At the root of the circumvention and the lack of control is the great business culture struggle over PC administrator privileges. IT security and operations professionals generally know that revoking admin rights is the right thing to do from both a protection and efficiency standpoint. In fact, according to a survey held last year, 50 percent of IT decision makers said they would expect a decrease in support calls and costs as a direct result of removing admin rights. And, yet, many endpoints within the enterprise remain fully under the control of users because so many line-of-business stakeholders pitch a fit at the whisper of revocation of privileges.

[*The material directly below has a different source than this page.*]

1}], "unpaired_electrons_tried_in_either_method": [1], "starts": {"HSE06": 2, "r²SCAN": 30}, "largest_force_ev_per_angstrom": 0.017, "relaxed_positions_of_atoms_that_moved_over_0.15_angstrom": {"In1": [8.87, 1.53, 5.25], "In2": [4.9, 3.69, 8.71], "In3": [10.59, 8.49, 9.83], "In4": [7.08, 4.01, -0.04], "In6": [8.63, 4.18, 2.7], "In8": [5.3, 9.36, 7.51], "In9": [0.73, 8.77, 1.93], "In10": [3.0, 7.8, 4.8], "In11": [10.07, 5.3, -0.37], "In13": [4.58, 5.95, 2.26], "In14": [6.56, 10.51, 4.58], "In16": [10.39, 0.27, 8.28], "In17": [8.91, 9.37, 6.63], "In19": [6.08, 3.96, 5.55], "In22": [3.71, 1.07, 5.82], "In23": [7.88, 6.5, 8.12], "In24": [7.47, 9.55, 10.07], "In25": [9.11, 10.66, 2.15], "In26": [3.51, 3.36, 0.79], "In27": [8.84, 3.06, 8.14], "In28": [1.7, 9.68, 7.67], "In30": [5.7, 8.92, 1.97], "In31": [3.66, 6.66, 7.75], "In32": [2.33, 1.83, 8.51], "In33": [6.02, 7.3, 4.83], "In34": [6.4, 1.86, 2.77], "In36": [5.07, 0.64, 10.56], "In37": [8.4, 7.39, 1.88], "In38": [6.53, 0.89, 7.69], "In39": [2.02, 6.21, -0.2], "In40": [5.55, 6.72, 10.44], "In41": [0.25, 6.13, 7.55], "In42": [3.14, 9.42, 10.73], "O43": [2.7, 5.12, 1.52], "O44": [6.99, 8.88, 5.89], "O45": [6.03, 10.76, 9.03], "O46": [2.12, 0.27, 7.11], "O48": [1.48, 8.18, 11.0], "O49": [3.7, 6.05, 9.65], "O50": [8.01, 0.63, 3.57], "O51": [5.28, 4.77, 0.7], "O52": [10.78, 9.99, 3.26], "O53": [3.51, 8.92, 8.66], "O54": [11.29, 6.28, 0.95], "O56": [8.3, 5.45, 0.97], "O57": [10.68, 10.44, 6.53], "O58": [7.24, 2.64, 6.74], "O59": [9.31, 7.36, 6.69], "O60": [6.52, 5.15, 9.3], "O61": [3.22, 3.2, 9.82], "O62": [9.43, 6.17, 3.36], "O63": [7.9, 11.16, 0.42], "O65": [4.2, 5.92, 4.28], "O66": [0.63, 5.27, 9.45], "O67": [4.78, 8.84, 3.85], "O70": [0.53, 10.37, 9.52], "O72": [10.56, 3.78, 1.96], "O73": [10.16, 2.01, 6.93], "O74": [3.08, 0.2, 10.1], "O75": [0.74, 7.95, 8.28], "O76": [5.23, 11.05, 6.25], "O77": [8.54, 1.07, 8.95], "O78": [7.8, 2.6, 1.38], "O79": [6.45, 6.86, 2.8], "O80": [4.73, 10.35, 11.83], "O81": [4.31, 7.64, 0.88], "O82": [4.81, 1.81, 1.34], "O84": [9.22, 4.96, 7.59], "O85": [5.26, 11.72, 3.48], "O86": [4.41, 2.86, 4.93], "O88": [7.97, -0.08, 6.28], "O89": [4.64, 4.82, 7.01], "O91": [9.21, 6.92, 9.72], "O92": [7.6, 9.34, 2.93], "O93": [9.83, 8.84, 0.94], "O94": [2.25, 6.25, 6.37], "O97": [4.56, 7.81, 6.33], "O98": [6.39, 7.93, 8.74], "O99": [6.16, 2.32, 9.84], "O100": [6.7, 3.75, 3.55], "O101": [7.06, 5.8, 5.88], "O102": [9.03, 9.65, 8.74], "O104": [2.06, 10.43, 1.36], "N106": [1.57, 7.35, 3.29]}}, {"charge": "−3", "unpaired_electrons": 0, "formation_energy_in_hse06_ev": 10.82, "formation_energy_in_r2scan_ev": 8.43, "correction_included_in_hse06_ev": 0.51, "bonds_of_the_added_N": "In at 2.07, In at 2.13, In at 2.15, In at 2.46 Å", "unpaired_electrons_tried_in_either_method": [0], "starts": {"HSE06": 1, "r²SCAN": 14}, "largest_force_ev_per_angstrom": 0.041, "relaxed_positions_of_atoms_that_moved_over_0.15_angstrom": {"In1": [8.89, 1.5, 5.23], "In3": [10.57, 8.5, 9.89], "In6": [8.69, 4.2, 2.72], "In8": [5.29, 9.33, 7.49], "In9": [0.85, 8.66, 1.99], "In10": [2.79, 7.68, 4.89], "In11": [10.0, 5.31, -0.38], "In13": [4.15, 6.22, 2.29], "In14": [6.52, 10.46, 4.57], "In16": [10.39, 0.29, 8.29], "In17": [8.89, 9.37, 6.64], "In18": [0.81, 5.45, 2.81], "In19": [6.07, 3.99, 5.53], "In22": [3.73, 1.04, 5.82], "In23": [7.84, 6.51, 8.12], "In24": [7.46, 9.55, 10.07], "In25": [9.2, 10.61, 2.14], "In26": [3.59, 3.36, 0.78], "In27": [8.8, 3.07, 8.15], "In28": [1.7, 9.69, 7.73], "In30": [5.74, 8.94, 1.95], "In31": [3.71, 6.67, 7.77], "In32": [2.33, 1.82, 8.52], "In33": [5.95, 7.29, 4.78], "In34": [6.46, 1.84, 2.78], "In36": [5.07, 0.64, 10.55], "In37": [8.37, 7.4, 1.91], "In38": [6.54, 0.86, 7.67], "In39": [1.94, 6.21, -0.3], "In41": [0.19, 6.16, 7.56], "In42": [3.18, 9.39, 10.76], "O44": [6.97, 8.85, 5.93], "O45": [6.03, 10.75, 9.03], "O46": [2.12, 0.26, 7.11], "O48": [1.48, 8.17, 10.97], "O49": [3.68, 6.04, 9.66], "O50": [8.05, 0.58, 3.55], "O51": [5.22, 4.89, 0.78], "O52": [10.87, 9.94, 3.26], "O53": [3.51, 8.92, 8.67], "O54": [11.24, 6.3, 0.92], "O56": [8.29, 5.45, 0.98], "O57": [10.65, 10.47, 6.53], "O58": [7.2, 2.66, 6.78], "O59": [9.32, 7.36, 6.7], "O60": [6.51, 5.13, 9.34], "O61": [3.26, 3.18, 9.82], "O62": [9.33, 6.2, 3.38], "O63": [7.96, 11.15, 0.42], "O65": [4.24, 5.82, 4.35], "O66": [0.55, 5.23, 9.41], "O67": [4.92, 9.02, 3.86], "O70": [0.5, 10.39, 9.52], "O72": [10.63, 3.8, 2.0], "O73": [10.14, 2.02, 6.94], "O74": [3.09, 0.18, 10.09], "O75": [0.7, 7.96, 8.32], "O76": [5.22, 11.04, 6.27], "O77": [8.54, 1.07, 8.95], "O78": [7.84, 2.61, 1.39], "O79": [6.27, 6.91, 2.73], "O80": [4.78, 10.4, 11.85], "O81": [4.28, 7.78, 0.78], "O82": [4.88, 1.82, 1.34], "O84": [9.17, 4.96, 7.58], "O85": [5.27, 11.8, 3.55], "O86": [4.41, 2.85, 4.98], "O88": [7.95, -0.07, 6.26], "O89": [4.65, 4.82, 7.04], "O91": [9.17, 6.93, 9.7], "O92": [7.69, 9.3, 2.91], "O93": [9.91, 8.82, 0.96], "O94": [2.23, 6.22, 6.46], "O97": [4.48, 7.83, 6.28], "O98": [6.31, 7.88, 8.73], "O99": [6.16, 2.33, 9.89], "O100": [6.79, 3.7, 3.6], "O101": [7.04, 5.83, 5.87], "O102": [9.01, 9.64, 8.74], "O104": [2.11, 10.42, 1.36], "N106": [2.02, 7.22, 3.03]}}]}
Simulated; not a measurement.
{"formula": "YF3", "space_group": "Pnma", "property": "a dopant's or impurity's charge states, levels and formation energy", "of": {"defect": "Sn on Y's site"}, "series": ["Guests on Y's site in YF3 (Pnma)", "Sn on Y's site in different crystals"], "results": {"r²SCAN": {"method": {"name": "r²SCAN supercell at one k-point, searched from several starting structures in PBEsol, corrected for its size, and set against HSE06's band edges, with the energies of the states that are stable or nearly so from a larger supercell of 192 atoms", "program": "VASP 6.6.1 for the supercells and the alignment of the band edges, and our DFT code for the host's permittivities, gap in HSE06 and competing phases, with our own scripts for the search, the relaxations and the size correction", "known_error": "As it's run here, 16 levels of single donors were 0.12 eV from measured ones on average, or 39% of their mean depth. It gave no value for 4 more, which may be the harder ones. The tests of the method as it's run here weren't blind: the calculation, and our rules for which values count, were refined after results on those cases had been seen, though nothing was fitted to them. With earlier builds and no larger supercell, a blind test missed our pass mark on 20 donors, whose depths were 0.15 eV from measured ones on average (75% of the mean depth). Formation energies were checked only for 8 interstitial 3d metals in Si, and were 0.43 eV (16%) from measured ones on average, and mostly too low.", "formation_energies": "They are VASP's, all lowered by 0.01 eV, which is our DFT code's difference from it on single points at a charge of −1, each with its own elements. That is because VASP's PAW files here are lighter."}, "values": {"host_band_gap_in_HSE06_eV": 10.26, "stable_charges": [1, -1, -2, -3], "transition_levels": [{"charges": "+1/-1", "above_valence_band_eV": 4.97, "below_conduction_band_eV": 5.29}, {"charges": "-1/-2", "above_valence_band_eV": 9.25, "below_conduction_band_eV": 1.0}, {"charges": "-2/-3", "above_valence_band_eV": 9.53, "below_conduction_band_eV": 0.72}], "formation_energy_with_fermi_level_at_valence_band_top_eV": {"+1": -3.75, "0": 1.46, "-1": 6.19, "-2": 15.44, "-3": 24.97}, "formation_energy_with_fermi_level_in_mid_gap_eV": 1.06, "growth_for_these_energies": {"favours_the_defect": "most", "chemical_potentials_from_elements_at_0_K_eV": {"Sn": -0.88, "Y": -8.32}, "in_equilibrium_with": ["solid Sn₃F₈ from the Materials Project", "solid YSnF₇ from the Materials Project"]}, "unpaired_electrons": {"+1": 0, "-1": 0, "-2": 1, "-3": 0}, "capture_of_a_carrier": {"charge_before": 0, "captures": "hole", "zero_phonon_line_eV": 5.2, "relaxation_energy_eV":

"While organizations are aware of the many benefits of removing admin rights, there's still mounting pressure from employees that demand full privileges," says Mark Austin, CEO of privilege rights management firm Avecto.

[How have attackers managed to 'break' AV with a glut of malware? See 10 Ways Attackers Automate Malware Production.]

The obstructionists come from all quarters, whether it is sales people who say it is difficult to work without administrator rights, traveling executives who worry that they won't be able to fix a problem when they're halfway across the globe from tech support, or the CEO who says she just wants to have the control of administrator rights, says Leonid Shtilman, CEO of Viewfinity, a privilege rights management company.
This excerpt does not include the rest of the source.